Apache’s 2015 capital budget less than half of last year’s $8.5 billion
Apache Corp., Houston, plans a capital budget of $3.6-4 billion in 2015, with $2.1-2.3 billion directed toward onshore North America and $1.5-1.7 billion for international and offshore.
The new budget is down significantly from last year’s $8.5 billion. The company lost $5.4 billion on the year, compared with earnings of $2.2 billion in 2013. In the fourth quarter, the company reported a net loss of $4.8 billion, compared with earnings of $174 million in fourth-quarter 2013.
After reducing its rig count from an average of 91 in last year’s third quarter to an estimated 27 by the end of February, Apache plans to run an average of 17 rigs onshore North America in 2015.

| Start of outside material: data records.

DFT (PBEsol) gives the (110) surface of Ca3Pd2As4 in C2/m (8.1 Å film) a work function of 3.7 eV.
N12 gives the (100) surface of Ti8Si in I4/mmm (17.2 Å film) a work function of 3.3 eV.
DFT (r2SCAN) predicts that the (010) surface of Co2PtNi3 in Amm2 (3.9 Å film) has a work function of 4.5 eV.
DFT (PBEsol) gives the PtRh4Ti5(110) surface in No. 123 (film thickness 8.2 Å) a work function of 4.4 eV.
HSEsol gives the ScGeTe(100) surface in No. 129 (film thickness 17.2 Å) a work function of 4.7 eV.
DFT (r2SCAN) predicts that the (11-20) surface of YNiCuZn in R3m (6.2 Å film) has a work function of 4.0 eV.
DFT (r2SCAN) gives the (010) surface of BaAg2AlSe4 in I222 (10.7 Å film) a work function of 5.8 eV.
DFT (PBEsol) gives the ScYGe2(010) surface in No. 26 (film thickness 11.1 Å) a work function of 3.5 eV.
hybrid DFT (HSE06) gives the (100) surface of Cu8In in I4/mmm (15.5 Å film) a work function of 4.2 eV.
HISS predicts that the nickel carbide(11-20) surface in No. 182 (film thickness 9.0 Å) has a work function of 4.7 eV.
SG4 gives the (100) surface of Ti3MoGa2 in Cmmm (6.4 Å film) a work function of 4.4 eV.
DFT (PBEsol) predicts that the Sc5Si3(101) surface in No. 140 (film thickness 4.8 Å) has a work function of 3.4 eV.
DFT (PBEsol) predicts that the WNb2HfN4(11-20) surface in No. 187 (film thickness 7.4 Å) has a work function of 4.1 eV.
DFT-LDA gives the MoScO2(10-10) surface in No. 166 (film thickness 4.4 Å) a work function of 4.3 eV.
DFT (r2SCAN) gives the Nb8Ta(100) surface in No. 139 (film thickness 9.8 Å) a work function of 3.6 eV.
DFT (r2SCAN) predicts that a (010) film of Hf3Pt2PdZnIn2 (about 13 Å thick ({10-10} on the underlying hexagonal axes)) has a work function of 4.3 eV.
vdW-DF2 predicts that the (100) surface of RuIn3 in P42/mnm (7.0 Å film) has a work function of 3.9 eV.
r²SCAN+SOC gives the (010) surface of Pd3Ag2Sn in Cmmm (18.4 Å film) a work function of 4.4 eV.
DFT (r2SCAN) gives the (11-20) surface of FeCo3 in R-3m (4.9 Å film) a work function of 4.3 eV.
r²SCAN+SOC gives the (100) surface of Ca2Pd2Au3 in C2/m (13.4 Å film) a work function of 3.3 eV.
optB88-vdW gives the Sn2Au2Sr3(001) surface in No. 12 (film thickness 7.6 Å) a work function of 3.2 eV.
HISS gives the AgNbHf2(110) surface in No. 123 (film thickness 4.8 Å) a work function of 4.2 eV.
DFT (r2SCAN) predicts that a slab model of the (11-20) surface of ScLaSe2 (roughly 12 angstroms thick, using the ordered phase's crystallographic axes, outermost lanthanum atoms replaced by lutetium) has a work function of 3.0 eV.
r²SCAN+SOC gives the (110) surface of Sc3Ru2Al in P4/mmm (9.1 Å film) a work function of 4.0 eV.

The company is also reducing its frac crews by 50% during the same time period and delaying some well completions until service costs decrease materially.
“In 2015, Apache will run a streamlined capital program that focuses on efficiency improvements, downspacing, and other strategic tests to further delineate our extensive inventory of locations within the Permian, Eagle Ford, Canyon Lime, Duvernay, and Montney,” said John J. Christmann IV, Apache’s chief executive officer and president.
Onshore North American production for the year is projected to be relatively flat from last year’s average of 302,000 boe/d, as adjusted for 2014 asset sales. Production internationally and offshore will be up slightly from last year’s average of 207,000 boe/d, as adjusted for 2014 and announced 2015 asset sales.
“We have planned our budget and operations in such a way that we can dynamically manage our activity levels and capital spending to respond quickly to material changes in commodity prices,” explained Christmann.
“Should we see a meaningful rebound in oil prices from current strip levels or a notable shift in our cost structure, we have the organizational capability to add rigs and production quickly and efficiently from our ready inventory of highly economic projects in North America,” he said.